As we turn north into the bay the wind drops. We motor-sail around Yogun Burnu to the long sandy beach of outer Olu Deniz. The steep relief of the Babadag Mountains combines with the sea to create an updraft popular with hang gliders. Colorful kites soaring from the cliffside gently spiral down to the beach as we approach the anchorage.
Olu Deniz is one of Turkey’s gems. To the left of the outer beach, a spit of white sandy beach guards the entrance to the beautiful blue lagoon of Olu Denis: the ‘Sea of the Dead’. Unfortunately named, as the legend goes, from an incident where a father did an unsuccessful man overboard drill with his son in an argument about where to steer their craft in an unsettled sea hiding the safe harbor of Olu Deniz.
Yachts are not allowed into the lagoon where the prettiest beach lies. Small craft will take you in. A local guy in a launch approaches and guides us into the protected NE side of Yogun Burnu. He is quite helpful, directing us where best to drop anchor aside a couple of small gulets and helps by tying our stern line to a jutting rock on shore. We pull the anchor rode tight for a modified med mooring.
Then we get the bite. He’s an ice cream salesman! Dove Bars for 8 TL apiece are not cheap but he was helpful so we buy four. Excellent day-end dessert worth every Lire. We swim and relax on Olivia to Bob’s shrimp dinner.
The following day a lull holds through the morning.

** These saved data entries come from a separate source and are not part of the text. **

First-principles data

bare W(110) versus β-Si3N4(0001) with 6.0 OH and 6.0 NH per nm², initial uptake of tetrakis(dimethylamido)hafnium after the inhibitor aniline (100 Pa; a layer with a one-molecule gap in each cell wherever it stays), precursor at 10 Pa by transition-state theory on r2SCAN+rVV10 (no better than guessing on published processes) (remark: this method missed its lab check on sticking probabilities; first steps on ideal surfaces, not a film's selectivity; the slab has a lower form; this approach missed its lab check on selectivity; uptake on W(110) may be too high) → log10 of the uptake rate on W(110) over that on hydroxylated Si3N4 at 150 °C 0.0, log10 of the uptake rate on W(110) over that on hydroxylated Si3N4 at 250 °C 0.0, log10 of the uptake rate on W(110) over that on hydroxylated Si3N4 at 350 °C 0.1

Computed values

| compound | space group | functional | remark | formation energy [eV per atom] | experimental value |
|---|---|---|---|---|---|
| Ba2La2AsP | Imma | r2SCAN+rVV10 | - | -1.05 | - |
| V6PtZn | Pm-3 | DFT (r2SCAN) | - | -0.27 | - |
| Ge4SnC3 | P3m1 | OFR2 | - | 0.62 | - |
| Ti2VBi | P4/mmm | hybrid DFT (HSE06) | - | -0.10 | - |
| K2SrCdNiS4 | Cm | BEEF-vdW | doubtful: it includes the strain energy of another functional's geometry | -1.06 | - |
| Ca3STe2 | P-3m1 | DFT (PBEsol) | - | -1.81 | - |
| In4Al2AsSb5 | P3m1 | PET-MAD-S 1.6 (machine-learned potential) | - | -0.25 | - |
| MnRh2Ga | Fm-3m | optB86b-vdW | doubtful: it includes the strain energy of another functional's geometry | -0.49 | - |
| TaNbN2 | Pmm2 | r2SCAN+SOC | - | -1.30 | - |
| LiKSO4 | I-4 | r2SCAN+D3(BJ) | - | -2.06 | - |
| Ca3MgF8 | Immm | DFT (r2SCAN) | - | -4.06 | - |
| 4H-SnS2 | P63mc | PET-MAD-S 1.6+D3(BJ) (machine-learned potential) | - | -0.60 | SnS2 (P-3m1): formation enthalpy = -154 kJ/mol (298 K) |
| Zr3Ta2Al | Cmmm | DFT (PBEsol) | - | -0.04 | - |
| TaWSe2Te2 | P-6m2 | hybrid DFT (HSE06) | doubtful: it includes the strain energy of another functional's geometry | -0.44 | - |
| ScAl3AsS3 | Immm | optB86b-vdW | doubtful: it includes the strain energy of another functional's geometry | -0.88 | - |
| BaLaRu2Ge2 | P4mm | DFT (r2SCAN) | - | -0.62 | - |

We motorsail back towards Marmaris with the crew enjoying sunbathing on Olivia’s large deck until the wind picked up to 7 kn so we put up sail into Ciftlik.
Dan takes the helm. He’s getting the hang of keeping the sails full and staying on course with the slight wind shifts. We pass Ciftlik Adasi, a small rock island at the entrance to Ciftlik harbor about 4 pm.
Nicki and Aynsley come back from the showers with a report on the restaurant and its menu. The long day has everyone in a festive and hungry mood. We enjoy crisp white wine with our
excellent prawn casseroles.
Marmaris Harbor the next morning to fill the tank. Bob brings us alongside the fuel dock smoothly. Once fueled, we head back out into the Bay.The wind picks up to 10 kn and we have a fine afternoon zigzagging the Gulf. Aynsley is keen for the helm, Dan is always ready and Sara gives it a try.
For a late lunch, we anchor in Turunc Buka, a small cove with a few yachts and a small restaurant. A final tasty late lunch is prepared courtesy of Nicki, Jules, Dan and Aynsley and we all have a refreshing last swim.